River Thieves Quotes

Quotes

"A friend warned me at the time that regret would find me eventually. I didn't believe him."

Lt. David Buchan

The author has gone on record as saying that if his novel is about any one thing more than it is about any other thing, it is a novel about regret. The quote above distills the essence of the problem with doing things that one may come to regret. It is so difficult to appreciate beforehand the consequences that will come about of an action that instills the sense of remorse. Think how the times you may have been warned about doing something you would come to regret that you went ahead and did anyway. How would things have turned out differently if you could have actually felt—tangibly and viscerally—the pain that would come with wishing you could go back in time and change the past. This is what is being expressed here, but it will take more than three-hundred pages for Buchan to reach this point. Of course, had those actions and events which caused the regret of the future not taken place in the place, there would be no novel. So, creatively speaking, regret is a strong foundation upon which to build a story.

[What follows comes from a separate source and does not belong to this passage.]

| formula | system | theory | surface-normal dipole of the simulation cell at the TS minus that of the surface before reaction (positive outwards) [e Å] | Hirshfeld charge Q_Hirsh (reacting H, TS) [e] | Hirshfeld charge Q_Hirsh (reacting Zr, TS) [e] | outward dipole of the supercell after the reaction and removal of any gaseous by-product, minus that of the pre-reaction surface [e Å] |
|---|---|---|---|---|---|---|
| dimerized silicon (100)-(2×1) whose dimers each carry one hydrogen atom and one NH2 group, the latter always on the same side of the row | reaction N-H* + Zr(NMe2)4 → N-Zr(NMe2)3* + HNMe2 (first ligand exchange), 1.18 nm² supercell | r2SCAN+rVV10 | 0.19 | 0.05 | 0.94 | 0.31 |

It was the sound of his father's voice that woke John Peyton, a half-strangled shouting across the narrow hall that separated the upstairs bedrooms in the winter house…He lay listening to the silence that always followed his father's nightmares, neither of the men shifting in their beds or making any other sound, both pretending they weren't awake.

Narrator

The nightmares of John Senior—father of the John Peyton mentioned above—is the image that the novel really commences upon, though a few pages of prefatory material exist prior to this excerpt from the opening paragraph of chapter one. Indeed, even before this image of John, Jr. lying in bed listening to the terrible soundtrack of his father’s inner demons playing out in his sleeping head, there is an entry from the Dictionary of Newfoundland English providing a synonym for nightmares as the “Old Hag.” What is especially of interest is that John Senior is not the only person haunted by nightmarish visitations and memories.

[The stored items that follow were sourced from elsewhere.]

First-principles data

When YC3 (Cmcm) is calculated with r²SCAN, the calculated density is 4.47 g/cc, the cohesive energy (E_coh) is 6.84 eV per atom and the density of states at the Fermi energy is 0.276 per eV per atom.
We ran r2SCAN+rVV10 on AuCs2F (Pmmm) and found that its calculated density is 6.04 g/cc and its cohesive energy (E_coh) is 3.15 eV per atom.
We ran r2SCAN+rVV10 on BaGe3KTe (Cmcm) and found that its calculated density is 4.57 g/cc, its energy above the convex hull of competing phases is 151 meV atom⁻¹, its cohesive energy (E_coh) is 3.64 eV per atom and its density of states at the Fermi energy is 0.22 per eV per atom.
We ran r²SCAN on GeLiSnSr (Cmcm) and found that its calculated density is 4.91 g/cc, its energy above the convex hull of competing phases is 35 meV atom⁻¹, its cohesive energy (E_coh) is 3.20 eV per atom and its density of states at the Fermi energy is 0.33 per eV per atom.
When lithium uranate (R-3m) is calculated with r2SCAN+U, the calculated density is 6.60 g/cc and the energy above the convex hull of competing phases is 165 meV atom⁻¹.
When AlMgY (F-43m) is calculated with GGA-PBEsol, the calculated density is 2.97 g/cc and the density of states at the Fermi energy is 0.11 per eV per atom.
We ran r²SCAN on AuNaSe (Cmcm) and found that its calculated density is 6.57 g/cc, its energy above the convex hull of competing phases is 16 meV atom⁻¹ and its cohesive energy (E_coh) is 3.06 eV per atom.
When AcO6Sn2Sr (Imm2) is calculated with GGA-PBE, the calculated density is 7.20 g/cc, the energy above the convex hull of competing phases is 94 meV atom⁻¹, the cohesive energy (E_coh) is 5.28 eV per atom and the density of states at the Fermi energy is 0.10 per eV per atom.
When ordered CsBr2.25Cl0.75 (R3m) is calculated with r2SCAN+rVV10, the calculated density is 4.08 g/cc, the energy above the convex hull of competing phases is 12 meV atom⁻¹ and the cohesive energy (E_coh) is 2.46 eV per atom.
When AgBi3Cl2O4 (Amm2) is calculated with r²SCAN, the calculated density is 7.84 g/cc, the energy above the convex hull of competing phases is 7 meV atom⁻¹ and the cohesive energy (E_coh) is 3.58 eV per atom.
We ran r2SCAN+D3 on K3NbS4 (I-43m) and found that its calculated density is 2.50 g/cc and its energy above the convex hull of competing phases is 32 meV atom⁻¹.
When potassium hexafluoropalladate(IV) (P-3m1) is calculated with r2SCAN+rVV10, the calculated density is 3.94 g/cc and the cohesive energy (E_coh) is 3.66 eV per atom.
When terbium manganite (Cmcm) is calculated with r²SCAN, the calculated density is 7.90 g/cc, the energy above the convex hull of competing phases is 100 meV atom⁻¹ and the density of states at the Fermi energy is 0.03 per eV per atom.
We ran r²SCAN on Co4HfPa3Sn4 (P-43m) and found that its calculated density is 10.64 g/cc, its energy above the convex hull of competing phases is 21 meV atom⁻¹, its cohesive energy (E_coh) is 5.16 eV per atom and its density of states at the Fermi energy is 0.59 per eV per atom.
When Cl2HgLi2O (Cmc21) is calculated with r2SCAN+rVV10, the calculated density is 4.46 g/cc, the energy above the convex hull of competing phases is -10 meV atom⁻¹ and the cohesive energy (E_coh) is 3.15 eV per atom.
When F13RbSb4 (I-4) is calculated with r²SCAN, the calculated density is 4.51 g/cc, the energy above the convex hull of competing phases is 71 meV atom⁻¹ and the cohesive energy (E_coh) is 3.76 eV per atom.
We ran r²SCAN on Rb3PdH5 (P4/mbm) and found that its calculated density is 3.40 g/cc, its energy above the convex hull of competing phases is -1 meV atom⁻¹ and its cohesive energy (E_coh) is 2.33 eV per atom.
We ran r²SCAN on LiSeTl (Pnma) and found that its calculated density is 6.80 g/cc, its energy above the convex hull of competing phases is 48 meV atom⁻¹ and its cohesive energy (E_coh) is 2.95 eV per atom.
We ran r2SCAN+rVV10 on calcium orthostannate (Pbam) and found that its calculated density is 4.84 g/cc, its energy above the convex hull of competing phases is -23 meV atom⁻¹ and its cohesive energy (E_coh) is 5.56 eV per atom.
We ran GGA-PBEsol on As2CaRu2 (I4/mmm) and found that its calculated density is 7.36 g/cc and its density of states at the Fermi energy is 0.30 per eV per atom.
We ran r2SCAN+rVV10 on K2CuBi (Amm2) and found that its calculated density is 4.39 g/cc and its cohesive energy (E_coh) is 2.42 eV per atom.
We ran r²SCAN on NbO(PO4) (P4/n) and found that its calculated density is 4.00 g/cc and its cohesive energy (E_coh) is 6.12 eV per atom.
When thallium bismuth sulfide (P63/mmc) is calculated with r²SCAN, the calculated density is 7.27 g/cc, the energy above the convex hull of competing phases is -22 meV atom⁻¹ and the cohesive energy (E_coh) is 3.06 eV per atom.
We ran DFT-LDA on C4RuSc3 (Immm) and found that its calculated density is 5.38 g/cc and its density of states at the Fermi energy is 0.35 per eV per atom.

Above Badger Bay Brook the landmarks and features they passed were mostly nameless, and whenever the party came upon a river feeding into the Exploits or crossed a significant point of land, Buchan called the men into a huddle and they shouted suggestions over the wind. They dropped names behind themselves like stones set to mark the path out of wilderness—Cull’s Knoll; Buchan's Island, Deep Woody Point; Surprise Brook for a stream that Peyton had fallen into through the ice. Richmond made it known he wanted something named for himself and each time was disappointed to be overlooked.

Narrator

The book ends with A Note on the Beothuk. The Beothuk is the name of the indigenous aboriginal inhabitants of Newfoundland and history remembers them as the only such group in North America to be entirely wiped from existence. Or, at least, as the author generously puts it: "Some individuals may have continued to lead a sequestered existence [afterwards], but as a cultural group the Beothuk had vanished." All that is really left of an entire culture is, therefore, its name. This quote of European invaders taking the land for their own and renaming landmarks and features after themselves could not be more self-explanatory relative to the story of the Beothuk. It is also, of course, an aspect of its history that some in Newfoundland look upon with a great deal of regret.